Dacheng Tao received the B.Eng. degree from the University of Science and Technology of China (USTC), the MPhil degree from the Chinese University of Hong Kong (CUHK), and the PhD degree from the University of London (Lon). Currently, he is an assistant professor with the Department of Computing in the Hong Kong Polytechnic University, is a visiting professor in the Xi'Dian University, and holds a visiting position at Birkbeck in Lon. His research interests include artificial intelligence, computer vision, data mining, geoinformatics, machine learning, multimedia, remote sensing, statistics, and visual surveillance. He has published more than 80 scientific articles extensively at IEEE TPAMI, TIP, TKDE, TMM, TCSVT, TSMC, CVPR, ICDM; ACM TKDD, Multimedia, KDD etc. with best paper award and nominations. Previously he gained several Meritorious Awards from the International Interdisciplinary Contest in Modeling, which is the highest level mathematical modeling contest in the world, organized by COMAP. He is an associate editor of Neurocomputing (Elsevier) and the Official Journal of the International Association for Statistical Computing -- Computational Statistics & Data Analysis (Elsevier). He authored/edited five books and seven special issues, including CVIU, PR, PRL, SP, and Neurocomputing. He (co-)chaired special sessions, invited sessions, workshops and conferences. He served for around 60 major international conferences including CVPR, ICCV, ECCV, ICDM, KDD, and Multimedia, and around 20 top international journals including TPAMI, TOIS, TIP, TCSVT, TMM, TIFS, TSMC-B, Computer Vision and Image Understanding (CVIU), and Information Science.
Dong Xu is currently an assistant professor at Nanyang Technological University at Singapore. He received the B.Eng. and PhD degrees from the Electronic Engineering and Information Science Department, University of Science and Technology of China, in 2001 and 2005, respectively. During his PhD study, he worked at Microsoft Research Asia and The Chinese University of Hong Kong for more than two years. He also worked at Columbia University for one year as a postdoctoral research scientist. His research interests include computer vision, pattern recognition, statistical learning and multimedia content analysis. He has published more than 20 papers in top venues including T-PAMI, T-IP, T-CSVT, T-SMC-B and CVPR. He is an associate editor of Neurocomputing (Elsevier). He is the guest editors of three special issues on video and event analysis in IEEE Transactions on Circuits Systems for Video Technology (T-CSVT), Computer Vision and Image Understanding (CVIU) and Pattern Recognition Letters (PRL), and a coauthor of a forthcoming book entitled "Semantic Mining Technologies for Multimedia Databases". He was awarded a Microsoft Fellowship in 2004.

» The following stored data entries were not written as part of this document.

r2SCAN+rVV10 run on Pt2In3 [P-3m1, No. 164] finished: plasma energy along the a direction = 5.96 eV, ωp,b = 5.96 eV, c-axis plasma frequency = 4.21 eV, plasma frequency maximized over polarization directions = 5.96 eV
r2SCAN+rVV10 run on La5Sb4Te [Immm, No. 71] finished: plasma energy along the a direction = 2.69 eV, ωp,b = 2.88 eV, c-axis plasma frequency = 2.52 eV, plasma frequency maximized over polarization directions = 2.88 eV
r2SCAN+rVV10 run on TlSe-type InGaSe2 finished: plasma energy along the a direction = 0.46 eV, ωp,b = 0.46 eV, c-axis plasma frequency = 0.41 eV, plasma frequency maximized over polarization directions = 0.46 eV
r2SCAN+rVV10 run on HgIn4Te2Se [P2/m, No. 10] finished: plasma energy along the a direction = 4.04 eV, ωp,b = 3.76 eV, c-axis plasma frequency = 4.18 eV, plasma frequency maximized over polarization directions = 4.30 eV
DFT-r2SCAN run on KHf4Se8 [R-3m, No. 166] finished: plasma energy along the a direction = 2.67 eV, ωp,b = 2.67 eV, c-axis plasma frequency = 0.26 eV
r2SCAN+rVV10 run on Mg7Ga [P4/mmm, No. 123] finished: plasma energy along the a direction = 7.10 eV, ωp,b = 7.10 eV, c-axis plasma frequency = 6.87 eV, plasma frequency maximized over polarization directions = 7.10 eV
r2SCAN+rVV10 run on Cs3Te2Se2 [P-1, No. 2] finished: plasma energy along the a direction = 3.65 eV, ωp,b = 1.03 eV, c-axis plasma frequency = 0.55 eV, plasma frequency maximized over polarization directions = 3.65 eV
r2SCAN+rVV10 run on PdSbTe [P213] finished: plasma energy along the a direction = 3.76 eV, ωp,b = 3.76 eV, c-axis plasma frequency = 3.76 eV, plasma frequency maximized over polarization directions = 3.76 eV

Xuelong Li holds a permanent post at Birkbeck College, University of London and a visiting/guest professorship at Tianjin University and University of Science and Technology of China. His research focuses on cognitive computing, image/video processing, pattern recognition, and multimedia. His research activities are partly sponsored by EPSRC, the British Council, Royal Society, and the Chinese Academy of Sciences. He has over a hundred scientific publications with several Best Paper Awards and finalists. He is an author/editor of four books, an associate editor of IEEE Trans. on Image Processing, IEEE Trans. on Circuits and Systems for Video Technology, IEEE Trans. on Systems, Man and Cybernetics Part B, and IEEE Trans. on Systems, Man and Cybernetics Part C. He is also an associate editor (editorial board member) of ten other international journals and a guest co-editor of eight special issues. He has served as a chair of around twenty conferences and a program committee member for more than eighty conferences. He has been a reviewer for over a hundred journals and conferences, including eleven IEEE transactions. He is a academic committee member of the China Society of Image and Graphics, a senior member of the IEEE, the chair of IEEE Systems, Man and Cybernetics Society Technical Committee on Cognitive Computing, and a member of several other technical committees of IEEE Systems, Man and Cybernetics Society and IEEE Signal Processing Society Technical Committee on Machine Learning for Signal Processing (MLSP). He is a Chapters Coordinator of the IEEE Systems, Man and Cybernetics Society.